The video display 12 employs 60 complete images or frames every second. This rate eliminates undesirable effects of flicker on the screen. The entire screen is scanned at least once every 60th of a second. During the interval comprising one vertical frame, the entire area of the monitor screen must be scanned from left to right, beginning at the upper edge of the screen and proceeding downward. The screen is scanned horizontally approximately 265 times during each vertical frame. The horizontal scanning circuitry has to be driven at approximately 15.9 K Hz (265×60). A picture includes intervals during which the screen is blank. These intervals include the time during which the beam is returned to the left side of the screen at the end of each horizontal line (horizontal retrace), as well as the interval during which the beam travels from the bottom of the screen back to the top of the screen (vertical retrace). To create the picture effect, the scanning beam is turned on and off during the horizontal scan. To maintain adequate resolution, a minimum video bandwith of approximately 15 MHz is necessary for a readable display.
A vertical frame consists of 265 individual scan lines. There are 250 lines to be divided among the 25 rows of the display. Each line of text on the screen will consist of 10 individual scan lines. Each of the 80 character columns will consist of 10 individual bits. There are 80 columns in the visible portion of each horizontal line. The characters within the line recur at a rate slightly in excess of 1.5 MHz. The 10 individual bits that make up each line within the character recur at 10 times that rate or approximately 15.58 MHz.

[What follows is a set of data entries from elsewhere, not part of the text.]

{"formula": "tetragonal Hg2SeTe", "sg": "P-4m2", "xc": "DFT-PBE", "mass density [g/cm3]": 7.503, "mean nearest-neighbour distance [angstrom]": 2.768, "lattice parameter along the a axis [angstrom]": 4.570, "c [angstrom]": 6.440, "⟨d⟩ from the Hg site to its 4 NNs [angstrom]": 2.796}
{"formula": "hexagonal WVS4 (tungsten vanadium sulfide)", "sg": "P-6m2", "xc": "PBE+D3(BJ)", "magnetic moment [μB per atom]": 0.12}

Calculated properties

1. tetragonal Al2InIr3 (space group #123): DFT (r2SCAN) intraband plasma frequency 5.44 eV, Fermi-surface rms average of v_F 7.25 ×10⁵ m/s, ρ_0 × λ 14.2 ×10⁻¹⁶ Ω m², minimum plasma energy ħω_p 5.40 eV, largest principal value of ω_p 5.46 eV, ρ_0λ along the best axis 11.5 ×10⁻¹⁶ Ω m²
2. Nb2PtZn3 (space group P63/mmc): DFT (r2SCAN) intraband plasma frequency 3.19 eV, Fermi-surface rms average of v_F 3.03 ×10⁵ m/s, ρ_0 × λ 16.8 ×10⁻¹⁶ Ω m², minimum plasma energy ħω_p 2.95 eV, largest principal value of ω_p 3.62 eV, ρ_0λ along the best axis 12.6 ×10⁻¹⁶ Ω m²
3. monoclinic Ni2Zn (space group #10): DFT (r2SCAN) intraband plasma frequency 5.07 eV, Fermi-surface rms average of v_F 3.79 ×10⁵ m/s, ρ_0 × λ 8.82 ×10⁻¹⁶ Ω m², minimum plasma energy ħω_p 4.54 eV, largest principal value of ω_p 5.41 eV, ρ_0λ along the best axis 7.20 ×10⁻¹⁶ Ω m²
4. Y5Sc2 (space group C2/c): DFT (r2SCAN) intraband plasma frequency 2.36 eV, Fermi-surface rms average of v_F 2.71 ×10⁵ m/s, ρ_0 × λ 25.6 ×10⁻¹⁶ Ω m², minimum plasma energy ħω_p 2.09 eV, largest principal value of ω_p 2.72 eV, ρ_0λ along the best axis 20.2 ×10⁻¹⁶ Ω m²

Simulation summary

BaSrCa2Te8 (space group P422) by TPSS (remark: doubtful: it includes the strain energy of another functional's geometry) → energy of mixing from BaCaTe4 and SrCaTe4 in the P4/nbm structure 2.399 meV/atom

Simulation summary

HgPb3Te4 (space group #221) was studied in DFT-r2SCAN (remark: doubtful: the cell and its end members may not have kept one structure), where its formation energy referenced to the Fm-3m phases of PbTe and HgTe equals 32.88 meV/atom.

Illustrated in FIG. 2 is a timing circuit 50. The timing is initiated by a suitable crystal oscillator 51, which has an output of 15.58 MHz. The oscillator 51 comprises a 15.58 MHz crystal and a capacitavely coupled two-stage amplifier. The resistors damp the high gain of the inverters. These cascaded stages act as a linear feedback amplifier to sustain oscillations in the crystal. Connected to the output of the oscillator 51 is a suitable divide by 30 five-stage counter 52 to reduce the bit clock frequency. The bit clock output from the counter circuit 52 is applied to a programmable read-only memory 55. Additionally, the bit clock pulses produced in the output of the oscillator circuit 51 are applied through inverter gates 56. It is the bit clock pulse output from the gates 56 that determines the element width with each character displayed on the video display 12.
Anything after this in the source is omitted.